The Employer: To identify potential candidates for known or anticipated positions, to share information relative to their business, and to collect resumes.
Your success at the Career Fair depends on how well you have prepared and on how well you communicate your interests and abilities to recruiters. When you are there ask questions, take business cards, and then follow-up with employers after the event. If you have any questions about how to succeed at the Career Fair, contact Thayer School Career Services for an appointment.
Tips For Interacting with Employers
Bring plenty of resumes, a pad and pen, and dress to impress! A suit is not necessary but "business casual" dress or nicer is recommended.
If you don't have a résumé yet, make a counseling appointment to meet with someone in Career Services.
Conduct preliminary research on the employers you are most interested in. Most employers post ample information regarding their organizations on their web sites. You may find our information on "Conducting Employer Research" to be helpful in finding information.
Prepare questions in advance and a verbal "60 second summary" of who you are and what you have to offer an employer. Preparation, enthusiasm, and energy will get you noticed!
Make sure that you are prepared to answer questions regarding your education, work experience, skills, and abilities.
Speak clearly and concisely. Make sure that you can be heard above all of the noise! Don't let yourself be distracted when talking to an employer. Maintain good eye contact and focus on what is being said. Manage your time well so that you are able to see all of the employers you are interested in. Remember that you may have to wait in line for some employers.
It is NEVER a waste of your time to talk to an employer who does not have an opening right now. Hiring is cyclical! They are there because they know that they will be interviewing candidates in the near future. This contact with the employer can make all the difference. Get all the information you can and make a great first impression!
Last, but not least, practice that HANDSHAKE!
Most Common Mistakes made at Career Fairs
Each year thousands of job seekers swarm the floors of career fairs throughout the country searching for jobs, meeting hiring personnel and passing out resumes. But many of them are not successful. The process is tainted by poor job search practices that impede their career growth.
The following are the most common mistakes made by career fair attendees. Apply the advice with each mistake to benefit most from the career fair experience.
Inappropriate dress. Since a career fair provides the opportunity for one-on-one dialogue with company recruiters, you should dress professionally and conservatively.
Failure to do background research on participating companies. If you don't know anything about a company you approach, you won't impress the recruiter.
Running out of resumes. Don't forget to bring enough resumes so you can leave one with each company recruiter you visit.
Not having a plan of attack. Before entering the career fair, make a list of the companies you'd like to approach. Since your time with each company might be limited, know ahead of time which ones you'd like to talk to the most and visit those companies first.

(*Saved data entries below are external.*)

| compound | method | remark | result |
|---|---|---|---|
| amorphous Te33As32Ge31Se4 | ML-r2SCAN+D3 | a learned potential made the glass | predicted gap without tail states 1.06 eV |
| amorphous Si0.87Al0.07Y0.06O1.61N0.22 | ML-HSE06 | a learned potential made the glass | predicted gap with tail states 5.08 eV |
Q: What does ML-r²SCAN+rVV10 give for a-Si-C-O (17 at.% C and 6 at.% O, balance Si, 2.517 g/cc) (remark: a learned potential made the glass)?
A: The mean bond length ⟨d⟩ is 2.165 angstrom.

Task: estimate the ML-r²SCAN+rVV10 result for a-S-Ga (42 at.% Ga, balance S) (remark: a learned potential made the glass).
Answer: mean bond length ⟨d⟩ 2.308 angstrom

Q: What does ML-r²SCAN+rVV10 give for amorphous indium germanium tin oxide (In0.5Ge0.41Sn0.09O1.75) (remark: a learned potential made the glass)?
A: The mean bond length ⟨d⟩ is 2.024 angstrom.

Task: estimate the ML-r²SCAN+rVV10 result for amorphous Sn79Si16Zr5 oxide (remark: a learned potential made the glass).
Answer: mean bond length ⟨d⟩ 2.018 angstrom

Task: estimate the ML-r²SCAN+rVV10 result for a-Si-B-P-O (cation ratio Si:B:P = 79:17:4) (remark: a learned potential made the glass).
Answer: mean bond length ⟨d⟩ 1.580 angstrom

Q: What does ML-r²SCAN+rVV10 give for amorphous germanium tin gallium hafnium oxide (Ge0.39Sn0.28Ga0.26Hf0.07O1.87) (remark: a learned potential made the glass)?
A: The mean bond length ⟨d⟩ is 1.933 angstrom.

Q: What does ML-r²SCAN+rVV10 give for amorphous Hf41Si35Y24 oxide (remark: a learned potential made the glass)?
A: The mean bond length ⟨d⟩ is 2.044 angstrom.

Task: estimate the ML-r²SCAN+rVV10 result for a-Te-Se-Ga (22 at.% Se and 15 at.% Ga, balance Te) (remark: a learned potential made the glass).
Answer: mean bond length ⟨d⟩ 2.661 angstrom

According to ML-r2SCAN+U, Li2SrF4 (space group I4/mmm) has a formation energy per atom of -3.55 eV atom⁻¹.
According to ML-r2SCAN+rVV10, Mo1 N2 Sb2 (space group I2$_{1}$2$_{1}$2$_{1}$, No. 24) has a formation energy per atom of -0.18 eV atom⁻¹.
At the ML-r2SCAN+rVV10 level, Hf1 Hg1 Se2 (space group P3m1, No. 156) shows a formation energy per atom of -1.05 eV atom⁻¹.
According to ML-r²SCAN, Hf3Ti2Si3C8 (space group Immm) has a formation energy per atom of -0.60 eV atom⁻¹.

Within ML-DD-RSH-CAM, Te on the Li site (Te_Li) in Al2LiTe4 (space group I-4) (remark: further charges may be stable) is found to have a (+1/0) donor level above the valence band of 1.20 eV.
Within ML-DD-RSH-CAM, a F monovacancy (V_F) in Sr2RaF6 (space group I4/mmm) (remark: further charges may be stable) is found to have a (+1/0) donor level above the valence band of 8.68 eV.
A substitutional Si impurity at the N site (Si_N) in L-Mg2NF was studied in ML-r2SCAN with HSE06 band edges (remark: further charges may be stable), where its (+1/0) donor level above the valence band equals 1.75 eV.
Within ML-HSE06, the H interstitial (H_i) in GaCdON (space group Pca21) (remark: further charges may be stable) is found to have a (+1/0) donor level above the valence band of 1.65 eV.
Within ML-HSE06, a substitutional Si impurity at the N site (Si_N) in VTaRbCsN4 (space group I-4) (remark: further charges may be stable) is found to have a (+1/0) donor level above the valence band of 1.18 eV.
A substitutional N impurity at the O site (N_O) in Pr4Na5Si4O16F (space group I-4) was studied in ML-r2SCAN with HSE06 band edges (remark: further charges may be stable; 4f levels left out), where its (+1/0) donor level above the valence band equals 1.46 eV.
A substitutional Cl impurity at the O site (Cl_O) in LaOF (space group P4/nmm) was studied in ML-r2SCAN with HSE06 band edges (remark: further charges may be stable), where its (+1/0) donor level above the valence band equals 5.35 eV.
Within ML-r2SCAN+rVV10 with HSE06 band edges, a substitutional Nd impurity at the K site (Nd_K) in cubic K2CsSb (remark: further charges may be stable; 4f levels left out) is found to have a (+1/0) donor level above the valence band of 1.63 eV.
A substitutional Nd impurity at the Sc site (Nd_Sc) in ScAgCaS3 (space group P21/m) was studied in ML-r2SCAN with HSE06 band edges (remark: further charges may be stable; 4f levels left out), where its (+1/0) donor level above the valence band equals 0.01 eV.
Within ML-HSE06, S on the Al site (S_Al) in AlAgS2 (space group I-42d) (remark: further charges may be stable) is found to have a (+1/0) donor level above the valence band of 0.66 eV.
A substitutional Hf impurity at the O site (Hf_O) in Nb3RbO8 (space group Cmcm) was studied in ML-r2SCAN with HSE06 band edges (remark: further charges may be stable), where its (+1/0) donor level above the valence band equals 3.87 eV.
A substitutional Br impurity at the Se site (Br_Se) in Mg6Se5S (space group C2/m) was studied in ML-HSE06 (remark: further charges may be stable), where its (+1/0) donor level above the valence band equals 2.79 eV.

Properties predicted by machine learning for possibly hypothetical materials (not calculations)

Sb₃Al₂ in No. 136
functional: ML-r²SCAN
remark: without LO-TO splitting
maximum zone-center phonon frequency (no LO-TO splitting): 325 1/cm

ML estimates for real and hypothetical materials

According to ML-r2SCAN+rVV10, AgGa7Ni4 (Fm-3, No. 202) has a formation energy of -0.26 eV/atom.

At the ML-DFT-HSE06 level, S vacancy in CuAlSnS4 (Imma) (remark: further charges may be stable) shows a (0/+) defect level above the top of the valence band of 0.91 eV.

According to ML-DFT-HSE06, KNbO8PTa (P1, No. 1) (remark: without LO-TO splitting) has a top zone-centre optical mode of 1154 1/cm.

According to ML-r2SCAN with HSE06's shift, (Ti0.8Te0.2)O2 glass (remark: a learned potential made the glass; this method failed a lab check) has an estimated Tauc bandgap Eg of 3.75 eV.

At the ML-PBEsol+SOC level, AgSnZr (P-62m, No. 189) shows a room-temperature resistivity of 83 μΩ·cm.

At the ML-DFT-HSE06 level, CaSe3Ti (P21/m, No. 11) shows an estimated band gap of 0.88 eV.

According to ML-DFT-r2SCAN, the (100) surface of Fe17Ga8MnTh6 (I4mm, No. 107) has a γ_surf of 1.61 J m⁻².

At the ML-r2SCAN+rVV10 level, Si-K-O glass (cation ratio Si:K = 85:15) (remark: a learned potential made the glass) shows a gravimetric density of 2.23 g cm⁻³.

| Compound | Symmetry | System | Method | Remark | Result |
|---|---|---|---|---|---|
| HgCu4Mg | F-43m, no. 216 | - | ML-r²SCAN | - | predicted bandgap 0.0 eV |
| Ni5CoGa2Mn6 | P-3m1, no. 164 | - | ML-r²SCAN | - | formation energy from the elements -0.3 eV/atom |
| BaCd2O3 | Cmc21, no. 36 | - | ML-r²SCAN | - | shear modulus 16 GPa |
| WYN2 | P-1, no. 2 | point defect Re_{W} | ML-r²SCAN | further charges may be stable | (+/0) charge transition level above the VBM 0.6 eV |
| PdAgCa2Sb2 | Pmc21, no. 26 | - | ML-HSE | - | predicted bandgap 0.0 eV |
| 1L-MoS2 on a PdTe2 electrode | - | - | ML-r2SCAN+rVV10 with HSE06 band edges | this method failed a lab check | Schottky barrier to the conduction band 0.7 eV |
| TaLu7O16 | C2, no. 5 | temperature: 300 | ML-r²SCAN | - | isotope-pure κ_ph at T = 300 K, averaged over directions (BTE, r2SCAN) 9 W m⁻¹ K⁻¹ |
| In0.75Ga0.25As/ZnSe on GaSb(001) | - | - | ML-HSE06 + SOC | this method failed a lab check | valence band offset ΔE_v (positive if lower in ZnSe) 0.6 eV |
| Ni4Ga2Al6Mn | R-3, no. 148 | - | ML-r²SCAN | - | shear modulus 76 GPa |
| Ni5Ga3 on H-terminated diamond(001) | - | - | ML-r2SCAN with HSE06 band edges | this method failed a lab check | Schottky barrier to the conduction band 4.9 eV |
| B-doped Pd at 400 K | - | - | ML-r²SCAN | - | free energy of solute segregation to grain boundaries -0.4 eV |
| AlNi3Si4 | P21/m, no. 11 | (1 0 0) facet | ML-r²SCAN | - | ΔE_OOH* (r2SCAN) 2.4 eV |
| Ag4ScLa3Ba4Se12 | P2/m, no. 10 | - | ML-r²SCAN | - | optical permittivity ε_opt 6.8 |
| Cu(001) on CaTiO3(001) (orthorhombic perovskite structure) | - | - | ML-r2SCAN+rVV10 with HSE06 band edges | - | Schottky barrier to the conduction band 0.2 eV |
| Ta2S | P4/nmm, no. 129 | one sulfur and one tantalum atom with their lattice sites swapped, charge: 0 | ML-r2SCAN+rVV10 | - | close anti-site pair energy 3.4 eV |
| Ti3O7H2 | C2/m, no. 12 | point defect V_{O}[0], under oxygen-rich conditions | ML-r²SCAN | - | ΔE_f 3.7 eV |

Estimates, from a fitted model

compound | ML-estimated band gap [eV]
K3SH: 3.8
Ga1.9Cu0.1S2.8: 2.6
Ba2SmSbTe5: 1.1
Ba1.38Sr1.62Sc2Cu2S2O5: 3.0
Bi1.25Tb0.75S3 (Ia-3): 1.1
InO6SbCa2: 4.0
TbH2I: 2.7
Fe2RhF9 (iron rhodium fluoride): 2.5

Failure to show expertise and knowledge of an industry. Your chances of being hired in a particular field won't be very good unless you can show you belong in it. Use the language of the industry and relate your past experiences to the job you're seeking.
Failing to show enthusiasm. If you appear as though you are apathetic or just browsing through the career fair instead of seriously looking to land a job, you won't impress the recruiter. Give each recruiter an idea about your enthusiasm for their work and industry.

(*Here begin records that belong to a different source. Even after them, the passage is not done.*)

BiAt2Cl in C2/m, monoclinic by ML-r2SCAN+rVV10 => widest phononic band gap 19 cm⁻¹
Sc4BCl6 in Pbam by ML-DFT (r2SCAN) => widest phononic band gap 74 cm⁻¹
Hf3Ti3Nb3C5 in Pm-3m, cubic by ML-DFT (r2SCAN) => widest phononic band gap 181 cm⁻¹
chlorapatite (Ca5(PO4)3Cl) in P63/m, hexagonal by ML-DFT (r2SCAN) => widest phononic band gap 346 cm⁻¹
MgRu2O6 in P321 by ML-DFT (r2SCAN) => widest phononic band gap 22 cm⁻¹
Zn22Co3Pt4Au6 in P31m, trigonal by ML-DFT (r2SCAN) => widest phononic band gap 6 cm⁻¹
CaSe in R3m, rhombohedral by ML-r2SCAN+rVV10 => widest phononic band gap 7 cm⁻¹
Ti2NbPd in Fm-3m by ML-r2SCAN+rVV10 => widest phononic band gap 5 cm⁻¹
Mg2CuTe3 in Cmc21 by ML-r2SCAN+rVV10 => widest phononic band gap 50 cm⁻¹
ErMoO4Cl in P21/c, monoclinic by ML-DFT (r2SCAN) => widest phononic band gap 295 cm⁻¹
CdGeAs2 in I-42d, tetragonal by ML-r2SCAN+rVV10 => widest phononic band gap 17 cm⁻¹
Sr5Ga9 in R-3m, rhombohedral by ML-DFT (r2SCAN) => widest phononic band gap 6 cm⁻¹
V2Br3Cl3 in P212121, orthorhombic by ML-r2SCAN+U+rVV10 => widest phononic band gap 24 cm⁻¹
YBi(PO4)2 in I-4m2, tetragonal by ML-DFT (r2SCAN) => widest phononic band gap 282 cm⁻¹
CrMnWO6 in P-31c, trigonal by ML-r2SCAN+U => widest phononic band gap 32 cm⁻¹
Zn3SeS2 in Fdd2, orthorhombic by ML-r2SCAN+rVV10 => widest phononic band gap 36 cm⁻¹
Estimates, from a fitted model

Table. ML-estimated band gap [electronvolts].
Sb2PbS4, 1.54
Ga0.878In0.122As0.47Sb0.53, 0.65
Ba2Sb2Te5, 0.67
LiNdSe2, 2.43
tetragonal LaV2BiO8 [I41/amd, #141], 2.61
CsCd4Al5S12, 3.43
Ga1.93Al0.07O3, 5.03
Sr21Mg4Bi18, 0.37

Learned estimates of DFT results for real and hypothetical materials

[ML-r2SCAN+rVV10] non-crystalline La2O3-ZrO2-SrO-TiO2 (molar ratio 28.2:29.5:25.6:16.7) (remark: a learned potential made the glass): formation energy per atom = -3.60 eV/atom
[ML-r2SCAN+rVV10] non-crystalline N51Zr49 (2.558 g/cm3) (remark: a learned potential made the glass): formation energy per atom = -1.71 eV/atom
[ML-r2SCAN+rVV10] non-crystalline Se50Ge28S22 (remark: a learned potential made the glass): formation energy per atom = -0.19 eV/atom
[ML-r²SCAN] a-Zr57Ca20Pd16Ti7 (remark: a learned potential made the glass): formation energy per atom = -0.04 eV/atom
[ML-r²SCAN] a-Fe77Co17Zr6 (remark: a learned potential made the glass): formation energy per atom = 0.07 eV/atom
[ML-r2SCAN+rVV10] non-crystalline Te86Ga14 (remark: a learned potential made the glass): formation energy per atom = -0.02 eV/atom
[ML-r2SCAN+rVV10] non-crystalline La0.68Y0.32O0.47N0.68 (remark: a learned potential made the glass): formation energy per atom = -2.31 eV/atom
[ML-r2SCAN+rVV10] non-crystalline Te74W18Se8 (remark: a learned potential made the glass): formation energy per atom = -0.03 eV/atom
[ML-r2SCAN+rVV10] non-crystalline SiO2/ZrO2-doped HfO2 (21 mol% SiO2 and 3 mol% ZrO2) (remark: a learned potential made the glass): formation energy per atom = -3.55 eV/atom
[ML-r2SCAN+rVV10] non-crystalline Ga2O3-SnO2-In2O3-ZnO (molar ratio 22.7:39.7:19.1:18.4) (remark: a learned potential made the glass): formation energy per atom = -1.82 eV/atom
[ML-r2SCAN+rVV10] amorphous Sn65Si15Hf12Al8 oxide (remark: a learned potential made the glass): formation energy per atom = -2.23 eV/atom
[ML-r2SCAN+rVV10] non-crystalline HfO2-Nb2O5-ZnO-SiO2 (molar ratio 80.4:5.8:8.5:5.3) (remark: a learned potential made the glass): formation energy per atom = -3.47 eV/atom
Surrogate-model predictions

1. Y$_{8}$GaTe$_{4}$S$_{3}$ [R-3m]: ML-r2SCAN+rVV10 bulk modulus B 75 GPa
2. LiGaGe2N4 [I-42m], Ir on Ge's site: an ML model of the study of a defect (r2SCAN, against HSE06's band edges) (remark: further charges may be stable) defect formation energy (DFE) with E$_{F}$ at the center of the band gap, under defect-favoring growth conditions 4.6 eV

Predictions of a model fitted to DFT for real and hypothetical materials.

interface between Ta2AlC and InAs (110) by ML-r2SCAN with HSE06 band edges (remark: this method failed a lab check) → n-type barrier height -0.65 eV
CrMgO8P2Sr in P-1 by ML-HSE06 → predicted energy gap 4.14 eV
Al2Hf3Ir2NiZn in Cmmm by ML-r2SCAN → K_0 169 GPa
CaPtO3 (010)/KGa3 (110) interface by ML-r2SCAN+rVV10 with HSE06 band edges → valence-band offset (film minus the substrate) -1.80 eV
CuAu (101) coating on MoN (10−10) by ML-r2SCAN+rVV10 (remark: this method failed a lab check) → ideal work of separation 1.97 J/m2
Ga4S4Te11Tl6Zr3 in P-1 by ML-r2SCAN → predicted energy gap 0.92 eV
(0001) CdHoLiP2 surface in R3 by ML-r2SCAN+rVV10 (remark: 4f levels left out) → IP 3.77 eV
monolayer ZrS3 on Ag(100) by ML-r2SCAN+rVV10 with HSE06 band edges (remark: this method failed a lab check) → n-type barrier height 0.09 eV
Hf2Te4Ti in C2/m by ML-r2SCAN → K_0 57 GPa
Fe6Ni3O15Se in R32 by ML-r2SCAN+U → formation energy from the elements -1.39 eV/atom
Sb (0001) coating on LaOCl (001) by ML-r2SCAN+rVV10 with HSE06 band edges → n-type barrier height 2.00 eV
hexagonal C (0001)/ScBO3 (10-14) by ML-r2SCAN+rVV10 with HSE06 band edges (remark: this method failed a lab check) → n-type barrier height 2.54 eV
ScSe on Ge(111) by ML-r2SCAN → interface energy E_int 0.24 J/m2
(001) C6CoK2N6Na surface in P21/c, from the bulk band edges by ML-HSE06 → IP 8.33 eV
MgS0.25Se0.625Te0.125/Al0.0625Ga0.9375As0.1875Sb0.8125 heterostructure (substrate: In0.4375Ga0.5625As(001)) by ML-HSE06 with spin–orbit coupling (remark: this method failed a lab check) → conduction-band offset (second layer minus the first layer) -0.17 eV
SrPd2 in Fd-3m, (100) surface by ML-r2SCAN → electron work function 3.04 eV
KSnP in C2221 by ML-r2SCAN → K_0 26.9 GPa
melt-quenched amorphous silicon aluminum oxynitride (Si0.67Al0.33O0.917N0.612) by ML-r2SCAN+rVV10 (remark: a learned potential made the glass) → modulus of elasticity 158 GPa
Cd4TeSe3 in P-43m, Cd migration by the vacancy mechanism, charge: 2, path: the easiest by ML-HSE06 on a learned potential's paths → migration barrier E_m 0.86 eV
(201) GeRh surface in P4/mmm by ML-r2SCAN → electron work function 4.66 eV
P4ScTi3 in Pm-3m by ML-PBEsol → formation energy from the elements -1.28 eV/atom
(2-1-11) Fe2Na14O9 surface in P-3, from the bulk band edges by ML-HSE06 → IP 2.73 eV
Hf3Pb on an a-HfO2 substrate, with 7 interfacial O atoms per nm² by ML-r2SCAN (remark: a learned potential made the glass; this method failed a lab check) → effective work function 3.57 eV
(001) GeS6SiTl4 surface in P1 by ML-r2SCAN → IP 5.31 eV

Behaving too casually with the company recruiter. Don't lose your guard because of the hustle and bustle of your surroundings. You should use the same formality and respect you would use at a regular interview in your conversation with the recruiter. Remember this is an interview - treat it as one.
Bringing food or drink to the recruiting tables. You also shouldn't have gum or candy in your mouth. Keep in mind how you should act for an in-office interview and apply the same rules.

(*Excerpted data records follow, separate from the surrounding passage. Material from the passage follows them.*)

crystal, symmetry, system, functional, remark, result
Cs2NbCl5F, "I4mm, #107", -, ML-r²SCAN+rVV10, -, estimated electronic band gap 0.92 eV
Mg3Mo2Hf3O12, "Ia-3d, #230", -, ML-PBEsol+U, -, static dielectric constant 14.7
"In0.75Ga0.25As0.4375P0.5625/GaAsSb (Sb content 50%) interface, coherently strained to (001)-oriented Zn0.5Cd0.5Se", -, -, ML-HSE06 + SOC, this method failed a lab check, conduction-band edge of the second layer above that of the first layer 0.34 eV
Al2Cd3Se3S3, "P2_1, #4", -, ML-r²SCAN+rVV10, -, shear modulus of elasticity 18.0 GPa
GaP(110)/Ba2ZnBi2(110) junction, -, -, ML-r²SCAN+rVV10 with HSE06 band edges, -, valence-band edge of the film above that of the substrate -1.51 eV
BaSi2O2N2, "Pbcn, #60", "Va_Ba migration, ion charge: 2, path: the easiest", ML-HSE06 on a learned potential's paths, -, migration barrier 0.77 eV
CuNb2SbS2, "P4/mmm, #123", -, ML-PBEsol, -, shear modulus of elasticity 44.7 GPa
wurtz-stannite Ag2CdSiS4(010) surface, -, from the bulk band edges, ML-HSE06, -, ionisation energy 6.08 eV
Ba3Mo2O9, C2/c, -, ML-HSE06, without LO-TO splitting, top zone-centre optical mode 882 1/cm
lanthanum niobate(010) surface, "Cmc2_1, #36", -, ML-r2SCAN, -, ionisation energy 6.59 eV
tungsten diselenide, "P6_3/mmc, #194", N_Se defect, "an ML model of the study of a defect (r²SCAN+rVV10, against HSE06's band edges)", further charges may be stable, "energy of formation of the defect with the Fermi energy at the gap centre, in the growth limit that favours it 0.94 eV"
SrPd3Cu2, "P6/mmm, #191", "Va_Cu⁰ defect, Cu-rich", ML-r2SCAN, -, energy of formation 0.95 eV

Ignoring the networking opportunities that exist at the career fair. You will be surrounded by job seekers from every background imaginable, and some of them might have contacts or information that could get you a job. While you're waiting in line or taking a short break in between company visits, strike up a conversation with the other attendees around you.
Failing to get the correctly spelled name of a hiring manager you've visited. If you've just spent 20 minutes talking to a recruiter, that person is a good company contact for you. Be sure to get his or her name right so you won't have to send things blindly to the company.
Leaving behind the job search manual/company directory distributed at the career fair. The booklet is a good source of prospective employers. Use it to take notes and to research employers before and after the fair.
Forgetting to follow-up with a thank you letter. Sending a thank you letter is a great way to stand out from the crowd and be remembered. One way is to follow good interview etiquette by sending a letter to thank a recruiter for taking the time to talk to you.